Cleveland drivers who thought they had finally paid off their parking tickets may have had a surprise hitch in the process, thanks to a long-running workaround inside the city’s Clerk of Courts office under Earle B. Turner. An investigation, first reported by Signal Cleveland and summarized by Axios, found that staff quietly altered ticket payments for years, shifting small amounts between cases in ways that sometimes kept people from renewing their vehicle registrations.

According to former employees and internal records, clerks removed 1 dollar from some credit card transactions and applied it to different tickets, often older violations or traffic camera fines. That left the original ticket just short of paid in full, even though drivers believed they had cleared what they owed, and reportedly cost some people hundreds of dollars over time.

Turner declined to speak directly about the practice. His spokesman later described the dollar moves as a “workaround” for software issues, and the office says it stopped doing the adjustments last fall after consulting with the city’s Law Department.

How DETER holds trap drivers

The dollar shifting was especially painful for people already caught in DETER status, short for Drivers with Excessive Tickets Excluded from Registration. According to reporting on how parking ticket payments were handled, staff watched online and phone payments tied to DETER registration holds and sometimes deliberately pulled 1 dollar from payments that otherwise would have cleared a registration block.

That dollar was then posted to another ticket, often an older violation or a traffic camera judgment, which meant the driver’s original DETER ticket still showed a balance. People who thought they were in the clear would find out at the deputy registrar that they were still blocked and had to go back to the clerk’s office or accept bundled payment plans that swept in additional fines.

Drivers land in DETER status when they rack up multiple unpaid parking judgments. The Ohio Bureau of Motor Vehicles applies a registration block and, as the Ohio BMV explains, that block is lifted only after the judgments are paid and the BMV receives formal releases from the violation bureaus involved.

Turner’s office calls it a “workaround”

In a statement to Signal Cleveland, spokesman Obie Shelton denied that the office did anything improper and framed the dollar adjustments as a necessary patch for a flawed ticketing system. He said the goal was to stop people from clearing DETER holds by paying just one ticket online when they still had other qualifying judgments.

Shelton said the office ended the 1 dollar shifting practice last fall, after a meeting with the city’s Law Department. Trellint, formerly known as Conduent and the vendor behind the ticketing software, told reporters that its system already supports DETER tracking and that it simply followed workflow instructions from the clerk’s office.

Internal memos raised red flags years ago

Axios reports that Signal Cleveland obtained internal memoranda going back to 1999 that directed clerks to “collect all they owe” before releasing a registration hold. Axios also highlighted a 2013 internal email telling managers to push drivers to pay everything, “unless the customer tells us that they know the law.”

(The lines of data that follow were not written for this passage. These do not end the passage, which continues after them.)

Simulation summary

SrF$_{2}$(110) [Fm$\bar{3}$m] on a La$_{2}$O$_{3}$(110) [Ia$\bar{3}$] substrate by r²SCAN+rVV10 with HSE06 band edges => band offset VBM(film) − VBM(substrate) -3.32 eV, band offset CBM(film) − CBM(substrate) 0.84 eV
P-3m1 CaCd2As2(0001) on Pa-3 RuTe2(111) by r²SCAN+rVV10 with HSE06 band edges => band offset VBM(film) − VBM(substrate) 0.47 eV, band offset CBM(film) − CBM(substrate) 0.67 eV
InGaO$_{3}$(10$\bar{1}$0) [P6$_{3}$/mmc] on a SrGd$_{2}$O$_{4}$(100) [Pnma] substrate by r²SCAN+rVV10 with HSE06 band edges (remark: 4f levels left out) => band offset VBM(film) − VBM(substrate) -0.59 eV, band offset CBM(film) − CBM(substrate) -2.38 eV
YScO$_{3}$(100) [Pnma] on a Rb$_{2}$S$_{3}$(100) [Cmc2$_{1}$] substrate by r²SCAN+rVV10 with HSE06 band edges => band offset VBM(film) − VBM(substrate) -1.75 eV, band offset CBM(film) − CBM(substrate) 2.16 eV
RuSi(100) [P2$_{1}$3] on a SnSe$_{2}$(0001) [P$\bar{3}$m1] substrate by r²SCAN+rVV10 with HSE06 band edges => band offset VBM(film) − VBM(substrate) 0.79 eV, band offset CBM(film) − CBM(substrate) 0.22 eV
InP(110) [F$\bar{4}$3m] on a HgCdTe$_{2}$(100) [P$\bar{4}$m2] [zincblende (110)] substrate by r²SCAN+rVV10 with HSE06 band edges => band offset VBM(film) − VBM(substrate) -0.12 eV, band offset CBM(film) − CBM(substrate) 0.83 eV
AlAs(100) [F$\bar{4}$3m] on a SrBi$_{2}$Ta$_{2}$O$_{9}$(100) [Cmc2$_{1}$] substrate by r²SCAN+rVV10 with HSE06 band edges => band offset VBM(film) − VBM(substrate) 2.62 eV, band offset CBM(film) − CBM(substrate) 0.87 eV
LaAlO$_{3}$(01$\bar{1}$2) [R$\bar{3}$c] on a SrTiO$_{3}$(100) [Pm$\bar{3}$m] substrate, lattice match 3 by r²SCAN+rVV10 with dielectric-dependent hybrid r²SCAN band edges (remark: this method missed its lab check) => band offset VBM(film) − VBM(substrate) 0.10 eV, band offset CBM(film) − CBM(substrate) 2.54 eV [experimental value: the interface of SrTiO3 with LaAlO3: valence band offset 0.15 eV (LaAlO3's edge is the higher)]
MgSiAs$_{2}$(110) [I$\bar{4}$2d] on a MgGeAs$_{2}$(110) [I$\bar{4}$2d] substrate by r²SCAN+rVV10 with HSE06 band edges (remark: not checked against measurements) => band offset VBM(film) − VBM(substrate) -0.23 eV, band offset CBM(film) − CBM(substrate) 0.01 eV
P212121 Ag2GeO3(011) on P-4m2 InGaSb2(100) [zincblende (110)] by r²SCAN+rVV10 with HSE06 band edges => band offset VBM(film) − VBM(substrate) -1.38 eV, band offset CBM(film) − CBM(substrate) -0.25 eV
LaAlO$_{3}$(100) [Pm$\bar{3}$m] on a Cu$_{3}$NbS$_{4}$(100) [P$\bar{4}$3m] substrate by r²SCAN+rVV10 with HSE06 band edges => band offset VBM(film) − VBM(substrate) -1.60 eV, band offset CBM(film) − CBM(substrate) 0.69 eV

Those documents, combined with former employees’ accounts, suggest that the dollar shifting and pressure tactics continued for years despite earlier internal guidance that hinted at legal and ethical concerns.

What this means if you have Cleveland tickets

The records and testimony indicate that some motorists could not renew registrations when they should have been eligible, and that others were charged more than the minimum required to clear their holds. Critics say the practice blurred the line between legitimate judgments and older or photo enforcement fines and helped create confusion at deputy registrar counters.

Drivers who suspect they were caught up in this should ask the Clerk of Courts office for a complete payment history on their tickets, then double check their DETER status with the Ohio BMV. If the records show that payments were shifted or misapplied, you can request that the clerk’s office correct the records or issue a refund where appropriate.